ACCAN, Australia's peak body for communications consumers, has written an open letter to Google Australia & New Zealand managing director, Ms Maile Carnegie, calling on Google to follow its own mission statement and make online information 'universally accessible' by making its reCAPTCHA service fully accessible.

Kill Captcha Logo. Captcha screen displaying the words Kill Captcha

reCAPTCHA, which Google acquired in 2009, is an online test made up of fuzzy numbers and letters which is designed to verify that you are a human rather than a computer-controlled bot. reCAPTCHA is currently used by over 200,000 websites but is blocking millions of blind or vision impaired users from accessing these sites because their screen reading software can't read CAPTCHA tests and the audio alternatives can rarely be deciphered.

"Google is one of the world's biggest online innovators, so we are calling on them to be industry leaders by making reCAPTCHA accessible for everyone," said ACCAN CEO Teresa Corbin. "It is Google's mission to be 'universally accessible' and this is an ideal way for Google to achieve this laudable goal," said Ms Corbin.

CAPTCHA (Completely Automated Public Turing test to tell Computers and Humans Apart) tests are often used when signing up for a new online account, commenting on blogs or even accessing some government services. Google provides an accessible mobile phone verification when signing up for a new Google account, but this option or any other accessible options, are not mandated with their reCAPTCHA service.

The World Wide Web Consortium, an international community which develops web protocols and guidelines, has declared CAPTCHA inaccessible. Additionally, the reliability of CAPTCHA tests as a security tool has been put into question by software company Vicarious, who claim to be able to solve CAPTCHA with greater than 90% accuracy.

ACCAN says accessible alternatives to CAPTCHA and reCAPTCHA include an email verification or software such as Honeypot.

The Google-owned reCAPTCHA differs slightly from normal CAPTCHAs, as every completed reCAPTCHA helps Google digitise the world's collection of printed books.

"While we acknowledge the many benefits reCAPTCHA brings in digitising print books, it effectively considers people who are blind or vision impaired as non-human and excludes them from many online activities. This is simply unacceptable," said Ms Corbin.

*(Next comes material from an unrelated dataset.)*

0.9862, 0.1574, 0.6777], ["O", 0.9616, 0.7109, 0.5243], ["O", 0.244, 0.2599, 0.9767], ["Sr", 0.5519, 0.6302, 0.4968], ["O", 0.7665, 0.5087, 0.5192], ["O", 0.9994, 0.2158, 0.8834], ["O", 0.6527, 0.0539, 0.9774], ["O", 0.33, 0.3515, 0.503], ["Sr", 0.2721, 0.933, 0.7862], ["Sr", 0.0346, 0.9933, 0.5885], ["Sr", 0.8202, 0.3169, 0.574], ["O", 0.0829, 0.6323, 0.4477], ["Sr", 0.9439, 0.5882, 0.7427], ["O", 0.7339, 0.7874, 0.9754], ["Sr", 0.082, 0.1961, 0.4951], ["Ti", 0.2286, 0.4844, 0.4837], ["O", 0.3696, 0.4715, 0.6545], ["O", 0.84, 0.8555, 0.6251], ["O", 0.8165, 0.9505, 0.4202], ["O", 0.5488, 0.8483, 0.4212], ["O", 0.2208, 0.4801, 0.5843], ["O", 0.5978, 0.8459, 0.532]]}, "structure_after_r2scan": {"lattice_angstrom": [[8.708, 4.354, 0.0], [-4.354, 8.708, 0.0], [0.0, 0.0, 32.675]], "sites_fractional": [["Si", 0.0056, 0.9852, 0.4107], ["Si", 0.3079, 0.1036, 0.3953], ["Si", 0.2251, 0.3965, 0.3991], ["Si", 0.4993, 0.5026, 0.3924], ["Si", 0.4124, 0.8059, 0.3945], ["Si", 0.6915, 0.9011, 0.3956], ["Si", 0.5881, 0.1966, 0.3956], ["Si", 0.8699, 0.2985, 0.4063], ["Si", 0.7767, 0.599, 0.4044], ["Si", 0.131, 0.6909, 0.404], ["C", 0.2566, 0.2522, 0.3641], ["C", 0.3543, 0.9523, 0.3638], ["C", 0.452, 0.6534, 0.3627], ["C", 0.547, 0.349, 0.3635], ["C", 0.6445, 0.0502, 0.3638], ["C", 0.7476, 0.7462, 0.3672], ["C", 0.8455, 0.4527, 0.3707], ["C", 0.9491, 0.1499, 0.3737], ["C", 0.0522, 0.8411, 0.3722], ["C", 0.1563, 0.5442, 0.3678], ["Si", 0.0964, 0.2003, 0.3355], ["Si", 0.1974, 0.8987, 0.3343], ["Si", 0.2993, 0.5996, 0.3318], ["Si", 0.4, 0.3002, 0.3305], ["Si", 0.4999, 0.0006, 0.3307], ["Si", 0.6031, 0.7002, 0.3314], ["Si", 0.7021, 0.4008, 0.333], ["Si", 0.8034, 0.1006, 0.3348], ["Si", 0.9029, 0.7975, 0.3355], ["Si", 0.9992, 0.4992, 0.3354], ["C", 0.15, 0.05, 0.2998], ["C", 0.45, 0.15, 0.2998], ["C", 0.35, 0.45, 0.2998], ["C", 0.65, 0.55, 0.2998], ["C", 0.55, 0.85, 0.2998], ["C", 0.85, 0.95, 0.2998], ["C", 0.75, 0.25, 0.2998], ["C", 0.05, 0.35, 0.2998], ["C", 0.95, 0.65, 0.2998], ["C", 0.25, 0.75, 0.2998], ["Si", 0.0, 0.0, 0.2665], ["Si", 0.3, 0.1, 0.2665], ["Si", 0.2, 0.4, 0.2665], ["Si", 0.5, 0.5, 0.2665], ["Si", 0.4, 0.8, 0.2665], ["Si", 0.7, 0.9, 0.2665], ["Si", 0.6, 0.2, 0.2665], ["Si", 0.9, 0.3, 0.2665], ["Si", 0.8, 0.6, 0.2665], ["Si", 0.1, 0.7, 0.2665], ["C", 0.25, 0.25, 0.2332], ["C", 0.35, 0.95, 0.2332], ["C", 0.45, 0.65, 0.2332], ["C", 0.55, 0.35, 0.2332], ["C", 0.65, 0.05, 0.2332], ["C", 0.75, 0.75, 0.2332], ["C", 0.85, 0.45, 0.2332], ["C", 0.95, 0.15, 0.2332], ["C", 0.05, 0.85, 0.2332], ["C", 0.15, 0.55, 0.2332], ["Si", 0.1, 0.2, 0.1999], ["Si", 0.2, 0.9, 0.1999], ["Si", 0.3, 0.6, 0.1999], ["Si", 0.4, 0.3, 0.1999], ["Si", 0.5, 1.0, 0.1999], ["Si", 0.6, 0.7, 0.1999], ["Si", 0.7, 0.4, 0.1999], ["Si", 0.8, 0.1, 0.1999], ["Si", 0.9, 0.8, 0.1999], ["Si", 1.0, 0.5, 0.1999], ["C", 0.15, 0.05, 0.1666], ["C", 0.45, 0.15, 0.1666], ["C", 0.35, 0.45, 0.1666], ["C", 0.65, 0.55, 0.1666], ["C", 0.55, 0.85, 0.1666], ["C", 0.85, 0.95, 0.1666], ["C", 0.75, 0.25, 0.1666], ["C", 0.05, 0.35, 0.1666], ["C", 0.95, 0.65, 0.1666], ["C", 0.25, 0.75, 0.1666], ["Si", 0.0, 0.0, 0.1333], ["Si", 0.3, 0.1, 0.1333], ["Si", 0.2, 0.4, 0.1333], ["Si", 0.5, 0.5, 0.1333], ["Si", 0.4, 0.8, 0.1333], ["Si", 0.7, 0.9, 0.1333], ["Si", 0.6, 0.2, 0.1333], ["Si", 0.9, 0.3, 0.1333], ["Si", 0.8, 0.6, 0.1333], ["Si", 0.1, 0.7, 0.1333], ["C", 0.25, 0.25, 0.0999], ["C", 0.35, 0.95, 0.0999], ["C", 0.45, 0.65, 0.0999], ["C", 0.55, 0.35, 0.0999], ["C", 0.65, 0.05, 0.0999], ["C", 0.75, 0.75, 0.0999], ["C", 0.85, 0.45, 0.0999], ["C", 0.95, 0.15, 0.0999], ["C", 0.05, 0.85, 0.0999], ["C", 0.15, 0.55, 0.0999], ["Si", 0.0981, 0.2013, 0.0675], ["Si", 0.2011, 0.8996, 0.0673], ["Si", 0.3034, 0.603, 0.0653], ["Si", 0.4011, 0.3047, 0.0675], ["Si", 0.4963, 0.9997, 0.067], ["Si", 0.5976, 0.6985, 0.0635], ["Si", 0.7043, 0.4019, 0.0649], ["Si", 0.8014, 0.0989, 0.0681], ["Si", 0.8994, 0.7967, 0.0672], ["Si", 0.9963, 0.5004, 0.0654], ["C", 0.15, 0.0511, 0.0355], ["C", 0.4492, 0.1536, 0.0359], ["C", 0.3566, 0.4524, 0.0323], ["C", 0.6582, 0.5497, 0.028], ["C", 0.5377, 0.8536, 0.0305], ["C", 0.8482, 0.9474, 0.0357], ["C", 0.7552, 0.2445, 0.0342], ["C", 0.047, 0.3476, 0.0325], ["C", 0.948, 0.6524, 0.0315], ["C", 0.2494, 0.7548, 0.0319], ["Si", 0.0034, 0.986, 0.0048], ["Si", 0.2948, 0.1215, 0.0044], ["Si", 0.2015, 0.4044, 0.0033], ["Si", 0.5142, 0.4787, 0.9947], ["Si", 0.3753, 0.8305, 0.993], ["Si", 0.693, 0.9121, 0.0037], ["Si", 0.6025, 0.1933, 0.0043], ["Si", 0.9054, 0.2711, 0.9985], ["Si", 0.8018, 0.63, 0.9921], ["Si", 0.1013, 0.698, 0.0001], ["O", 0.594, 0.8597, 0.7865], ["O", 0.3349, 0.7698, 0.9497], ["Sr", 0.7975, 0.1546, 0.9085], ["O", 0.3918, 0.6123, 0.7377], ["Sr", 0.2072, 0.9406, 0.9044], ["O", 0.1497, 0.5456, 0.977], ["O", 0.4853, 0.8685, 0.6539], ["O", 0.2936, 0.9711, 0.5422], ["O", 0.6248, 0.5438, 0.4222], ["O", 0.5571, 0.3223, 0.9769], ["O", 0.7648, 0.2916, 0.8508], ["O", 0.3438, 0.6099, 0.5029], ["O", 0.0764, 0.5996, 0.678], ["O", 0.5376, 0.2298, 0.5887], ["O", 0.137, 0.051, 0.7705], ["Sr", 0.1981, 0.8048, 0.4935], ["Sr", 0.4699, 0.12, 0.5244], ["O", 0.9579, 0.1182, 0.9781], ["O", 0.6591, 0.1992, 0.6966], ["Ti", 0.1273, 0.5421, 0.5661], ["O", 0.9931, 0.4648, 0.5955], ["Ti", 0.2524, 0.1662, 0.745], ["Sr", 0.4489, 0.7826, 0.5777], ["O", 0.416, 0.0914, 0.7525], ["O", 0.0156, 0.4665, 0.8314], ["Ti", 0.0738, 0.6444, 0.8313], ["O", 0.2796, 0.7623, 0.4216], ["O", 0.3679, 0.4682, 0.4214], ["O", 0.2325, 0.1485, 0.6884], ["Sr", 0.304, 0.7077, 0.6709], ["Ti", 0.9699, 0.7559, 0.6747], ["Ti", 0.4497, 0.396, 0.5992], ["Sr", 0.1458, 0.3673, 0.6502], ["Sr", 0.0171, 0.4499, 0.9108], ["Sr", 0.7367, 0.5092, 0.8214], ["O", 0.6237, 0.6856, 0.865], ["O", 0.2293, 0.3527, 0.7617], ["O", 0.847, 0.7242, 0.7165], ["O", 0.0506, 0.8482, 0.9764], ["O", 0.1111, 0.7011, 0.8843], ["O", 0.3402, 0.9951, 0.9756], ["O", 0.8821, 0.0092, 0.6998], ["Ti", 0.8178, 0.2079, 0.7264], ["O", 0.1131, 0.7152, 0.7791], ["O", 0.8704, 0.5967, 0.9488], ["Sr", 0.9884, 0.2184, 0.8206], ["O", 0.1133, 0.4284, 0.5136], ["O", 0.0244, 0.9428, 0.4598], ["O", 0.1802, 0.337, 0.4425], ["Sr", 0.4614, 0.1186, 0.6576], ["O", 0.1747, 0.0633, 0.4209], ["Sr", 0.5821, 0.4402, 0.7137], ["Sr", 0.6039, 0.165, 0.809], ["O", 0.4939, 0.5631, 0.955], ["O", 0.2078, 0.6902, 0.5905], ["O", 0.5555, 0.5384, 0.5848], ["Ti", 0.9481, 0.5195, 0.4874], ["O", 0.2965, 0.5775, 0.8253], ["Ti", 0.353, 0.4924, 0.78], ["O", 0.3963, 0.8808, 0.8527], ["O", 0.7173, 0.2413, 0.4237], ["O", 0.5148, 0.4068, 0.7872], ["Sr", 0.3948, 0.6328, 0.8936], ["O", 0.6905, 0.9751, 0.8661], ["O", 0.1153, 0.8888, 0.6725], ["O", 0.793, 0.383, 0.7491], ["O", 0.8093, 0.1084, 0.7731], ["O", 0.8647, 0.3398, 0.9567], ["O", 0.0201, 0.1371, 0.6276], ["Sr", 0.7945, 0.6291, 0.5797], ["O", 0.9205, 0.063, 0.5401], ["O", 0.4491, 0.1489, 0.4219], ["O", 0.9296, 0.3527, 0.4495], ["Sr", 0.8408, 0.7819, 0.8989], ["O", 0.9939, 0.2556, 0.7052], ["Ti", 0.5797, 0.8495, 0.8422], ["Sr", 0.6525, 0.8953, 0.7119], ["O", 0.8329, 0.6351, 0.4503], ["O", 0.8974, 0.7173, 0.8293], ["Sr", 0.9264, 0.8832, 0.7742], ["Sr", 0.825, 0.874, 0.4965], ["Ti", 0.0419, 0.0768, 0.6788], ["O", 0.9997, 0.6643, 0.5281], ["O", 0.2454, 0.2609, 0.9779], ["Sr", 0.5907, 0.5538, 0.5007], ["O", 0.8171, 0.4541, 0.5204], ["O", 0.0309, 0.1107, 0.8838], ["O", 0.6528, 0.0547, 0.9775], ["O", 0.412, 0.3409, 0.502], ["Sr", 0.3263, 0.8497, 0.7804], ["Sr", 0.0742, 0.9263, 0.5877], ["Sr", 0.8445, 0.2446, 0.5802], ["O", 0.0898, 0.6214, 0.4471], ["Sr", 0.0082, 0.5055, 0.7434], ["O", 0.7389, 0.7848, 0.9751], ["Sr", 0.0719, 0.1708, 0.4901], ["Ti", 0.2818, 0.449, 0.4838], ["O", 0.4193, 0.3964, 0.6542], ["O", 0.8942, 0.7819, 0.6262], ["O", 0.8192, 0.9497, 0.4228], ["O", 0.5501, 0.8515, 0.4215], ["O", 0.2679, 0.4115, 0.5828], ["O", 0.6453, 0.7701, 0.5344]]}, "definitions": "The barrier for holes is the channel's valence edge less the insulator's, and that for electrons is the insulator's conduction edge less the channel's. By our own rule, the glass's valence edge passes over one filled level for every 20 anions, which in oxides usually puts it 0.2 to 0.7 eV under the highest, and with nitrogen can put it further. Its conduction edge passes over up to as many empty levels that are spread over fewer than ten atoms.", "run_times": ["r²SCAN and HSE06 on the channel's crystal in our DFT code (8 atoms): 9 s on 16 vCPUs (AMD EPYC).", "melt, quench and vibrations of the glass with PET-MAD, 6 runs (101 atoms): 1,499 to 1,997 s each on 4 vCPUs (AMD EPYC).", "r²SCAN relaxation of the glass in our DFT code, 6 runs (101 atoms): 167 to 757 s each on 16 vCPUs (AMD EPYC, Intel Xeon).", "levels of the glass in our DFT code, once with HSE06 and twice with dielectric-dependent PBE0, 6 runs (101 atoms): 287 to 1,269 s each on 16 vCPUs (AMD EPYC, Intel Xeon).", "melt and quench of the insulator on the channel with PET-MAD, 10 runs (233 atoms): 551 to 1,121 s each on 16 vCPUs (AMD EPYC, Intel Xeon).", "r²SCAN relaxation of the stack in our DFT code, 10 runs (233 atoms): 143 to 611 s each on 16 vCPUs (AMD EPYC, Intel Xeon)."]}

ACCAN and other Australian disability organisations launched a "kill CAPTCHA" petition in August which has received over 3500 signatures from around Australia and other countries including the US, UK, Canada, Germany, Cambodia, South Africa, Ireland and Slovakia, to name a few. The petition asked the CEOs of Google, Microsoft, Yahoo, eBay, Twitter, Yelp, and Facebook to make CAPTCHAs accessible, or provide an accessible alternative.

ends

Interviews: Wayne Hawkins, ACCAN disability policy advisor. Contact Mark Callender 0409 966 931 or This email address is being protected from spambots. You need JavaScript enabled to view it.

Additional information:

Wayne Hawkins, ACCAN disability policy advisor, has been blind for about seven years and CAPTCHA tests have fast become one of his most hated aspects of the web because it blocks him from using many online activities. Wayne began the "kill CAPTCHA" petition on change.org in August 2013.